It was last viewed on Friday, March 29, 2024, 9:16 AM (UTC).

Profile ID

530

Born

  • April 7 1917.

Died

  • July 27 2012.

Age

  • R.G. Armstrong would have been 106 years old.

Personal Trivia

  • Robert Golden Armstrong was born in Pleasant Grove, Jefferson County Alabama, USA.
  • R.G. Armstrong appeared in 3 episode/s of the Millennium television series.

Awards Won for Millennium

  • Unfortunately R.G. Armstrong didn't win any awards for Millennium.

Award Nominations for Millennium

  • Sadly R.G. Armstrong didn't receive any award nominations for Millennium.

R.G. Armstrong's Millennium Cast Profile

Millennium Profile image of R.G. Armstrong.

Profile

Robert Golden Armstrong, Jr., known as R. G. Armstrong (April 7, 1917 - July 27, 2012), was an American actor and playwright. A veteran character actor who appeared in dozens of Westerns over the course of his 40-year career, he may be best remembered for his work with director Sam Peckinpah. For Millennium fans, he will forever fondly be known as the charismatic and mysterious The Old Man.

Early Life

Armstrong was born in Pleasant Grove, Alabama, and was reared on a small farm near Birmingham. He came from a family of religious fundamentalists, and his mother wanted him to be a pastor. Armstrong initially enrolled at Howard College, now Samford University in Homewood, Albama, where he became interested in acting, and then transferred to the University of North Carolina at Chapel Hill, North Carolina. While there, along with classmate Andy Griffith, he began acting on stage with the Carolina Playmakers. Upon graduating, he attended the Actors Studio.

▸ YOUR OBJECTIVE
Using the profile of R.G. Armstrong above, decide whether each statement agrees with it. Reply yes or no for each, and quote the words that settle it. (a) Armstrong's mother hoped he would become a lawyer. (b) He was in three episodes of the Millennium television series. (c) He first enrolled at the University of North Carolina and later transferred to Howard College.

▸ EXTRACTED RECORDS
[rVV10] C12H16HgN2S8 (space group C2/m): electron effective mass m* = 1.44 m0
[DFT (r2SCAN)] Rb2AgTlF6 (space group C2/m), +2% uniaxial strain along [100]: V/N = 18.2 A^3/atom
[DFT (LDA)] orthorhombic YMnC2 (space group Cmcm, no. 63), parallel spin configuration: density of states within about 0.4 eV of the Fermi energy = 0.542 states/eV per atom, spin polarization near E_F = -0.33 %, largest on-site spin moment = 1.326 Bohr magnetons
[DFT (r2SCAN)] MnGa6 (space group Cmcm) (remark: doubtful: it includes the strain energy of another functional's geometry): E_f = 0.05 eV atom⁻¹
[SCAN] cubic Ti3Ge (space group Pm-3n, no. 223) (remark: doubtful: it includes the strain energy of another functional's geometry): E_f = -0.46 eV atom⁻¹
[SG4] tetragonal LiAg2TaSe4 (space group I-4, no. 82), -3% [100] uniaxial strain (remark: doubtful): hole conductivity effective mass (directional harmonic mean) = 1.299 m0
[DFT (r2SCAN)] Cs2BaO2 (space group P-1): density = 4.839 g/cc, mean nearest-neighbour distance = 2.662 Å, a = 7.718 Å, cell parameter along the b axis = 8.314 Å, c-axis length = 10.46 Å, mean bond length between the Ba site and its 3 nearest neighbours = 2.560 Å
[hybrid DFT (HSE06)] CuZrPO5 (space group C2/c): calculated minimum direct band gap = 3.896 eV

DFT results

Within HSE06, Cu₆InSn (space group #187) (remark: doubtful: it includes the strain energy of another functional's geometry) is found to have an energy of formation of 0.0 eV per atom.
MnAsS4 (space group C2/m) was studied in r²SCAN (remark: doubtful: it includes the strain energy of another functional's geometry), where its energy of formation equals -0.4 eV per atom.
Within r²SCAN, Au₂HgGeS₄ (space group #31) is found to have an energy of formation of -0.2 eV per atom.
Within PBEsol, MgSc₄PtCu₂ (space group #166) is found to have an energy of formation of -0.5 eV per atom.
Within PET-OMAD-S (machine-learned potential), Ti₆AlPb (space group #164) is found to have an energy of formation of -0.2 eV per atom.
B2 ScZn was studied in LDA (remark: doubtful: it includes the strain energy of another functional's geometry), where its energy of formation equals -0.4 eV per atom. In experiments on it, the formation enthalpy is -83 kJ/mol, or -0.4301 eV/atom (298 K, high-temperature direct synthesis calorimetry).
Within MACE-MPA-0 (machine-learned potential), CdMg4O5 (space group I-4) is found to have an energy of formation of -2.4 eV per atom.
Within HSE06, AuAg₂In (space group #139) (remark: doubtful: it includes the strain energy of another functional's geometry) is found to have an energy of formation of -0.1 eV per atom.
Ti₄Co₂Al₅ (space group #10) was studied in MACE-MPA-0 (machine-learned potential), where its energy of formation equals -0.4 eV per atom.
MgGa (space group #187) was studied in r²SCAN, where its energy of formation equals -0.1 eV per atom. In experiments on MgGa (I41/a), the formation enthalpy is -26 kJ/mol (referred to solid Mg and solid Ga).
KRbCd₂Ir₂Cl₁₂ (space group #5) was studied in r²SCAN, where its energy of formation equals -1.3 eV per atom.
Within r²SCAN, Ni₂Nb₄S₈Te₃Se (space group #1) (remark: doubtful: it includes the strain energy of another functional's geometry) is found to have an energy of formation of -0.8 eV per atom.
Simulation summary

Formula & Symmetry & Case & Theory & Remark & γ$_{surf}$ [J/m2] \\
\hline
LiAlGe$_{6}$ ($\bar{3}$21) surface & P$\bar{1}$ & - & r2SCAN+rVV10 & - & 1.10 \\
PbBiFeTiO$_{6}$ (2$\bar{1}$$\bar{1}$3) surface & R3 & - & r2SCAN+U & - & 0.96 \\
Ag$_{2}$InGaTe$_{4}$ (110) surface & I$\bar{4}$ & - & r2SCAN+rVV10 & - & 0.62 \\
GaAlSi2As2 & P63mc & (11-20) surface & r2SCAN+rVV10 & - & 1.12 \\
Ta$_{3}$B$_{2}$ (100) surface & P4/mbm & - & r²SCAN & - & 3.55 \\
LiCa$_{2}$Pd$_{3}$ (01$\bar{1}$2) surface & R$\bar{3}$m & - & r²SCAN & - & 0.94 \\
SnSb$_{4}$As$_{3}$ (20$\bar{2}$5) surface & R3m & - & r²SCAN & - & 0.28 \\
Hf3CoIr2Bi3 & Imm2 & (031) surface, no spin & r²SCAN & may be polar & 1.62 \\
Hf31C16N16 & R3m & (10-11) surface & r²SCAN & - & 1.66 \\
NaHgAsS4 & I-4 & (001) surface & r2SCAN+rVV10 & - & 0.33 \\
Ta3Ge & Pnma & (210) surface & r²SCAN & - & 2.47 \\
Rb$_{6}$PdGe$_{4}$Cl$_{24}$ (11$\bar{6}$) surface & C2/m & - & r2SCAN+rVV10 & perhaps lowered by a distortion & 0.16 \\
W2ReC3 & P63/mmc & (10-11) surface & r²SCAN & - & 3.58 \\
KYCd$_{2}$Te$_{4}$ (01$\bar{1}$2) surface & P$\bar{3}$m1 & - & r2SCAN+rVV10 & - & 0.44 \\
LuHO & P21/c & (11-1) surface & r²SCAN & - & 0.91 \\
CrAlGe (111) surface & Fdd2 & - & r²SCAN & - & 1.23 \\
LiCr(SeO$_{3}$)$_{2}$ (0001) surface & P3 & - & r2SCAN+U & may be polar & 0.87 \\
Th$_{5}$SnO$_{12}$ (110) surface & Pca2$_{1}$ & - & r²SCAN & - & 1.92 \\
CsSrAsSe$_{4}$ (010) surface & P2$_{1}$2$_{1}$2$_{1}$ & - & r2SCAN+rVV10 & - & 0.30 \\
MgBe$_{13}$Te$_{14}$ (41$\bar{5}$0) surface & P3 & - & r²SCAN & - & 0.37 \\
Li$_{6}$Pd$_{5}$As (11$\bar{2}$0) surface & P$\bar{6}$2m & - & r²SCAN & - & 0.93 \\
ZnSnO$_{2}$ (100) surface & P2$_{1}$/c & - & r²SCAN & - & 0.06 \\
SnSb$_{2}$ (201) surface & P4/mmm & - & r2SCAN+rVV10 & - & 0.53 \\
TaTc (110) surface & Pm$\bar{3}$m & - & r²SCAN & - & 3.23 \\
V$_{3}$MoN$_{4}$ (10$\bar{1}$8) surface & P6$_{3}$/mmc & - & r²SCAN & - & 2.62 \\
Cs$_{4}$Rb$_{2}$Ti$_{2}$O$_{7}$ (011) surface & P2$_{1}$/c & - & r²SCAN & - & 0.36 \\
delafossite LaCuO$_{2}$ (01$\bar{1}$2) surface & R$\bar{3}$m & - & r2SCAN+U & - & 0.60 \\
HgTe$_{3}$ (411) surface & Im$\bar{3}$m & - & r2SCAN+rVV10 & - & 0.35 \\
Cu$_{2}$CoAlO$_{4}$ (10$\bar{1}$0) surface & P$\bar{3}$m1 & spin polarization neglected & r²SCAN & - & 1.26 \\
Li$_{2}$PdGa (100) surface & F$\bar{4}$3m & - & r²SCAN & - & 1.03 \\
Cs$_{2}$WO$_{3}$S (11$\bar{2}$0) surface & P$\bar{3}$ & - & r²SCAN & perhaps lowered by a distortion & 0.12 \\
K2MnV2O7 & P-421m & (001) surface & r2SCAN+rVV10 & - & 0.44 \\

[HSE06] InKP2Sn (R3m): calculated bandgap energy = 1.23 eV
[HSE06] MoN4WZn (R3m): calculated bandgap energy = 1.70 eV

▸ PROBLEM SOLUTION
(a) No: "his mother wanted him to be a pastor".
(b) Yes: "R.G. Armstrong appeared in 3 episode/s of the Millennium television series."
(c) No: "Armstrong initially enrolled at Howard College" and "then transferred to the University of North Carolina at Chapel Hill".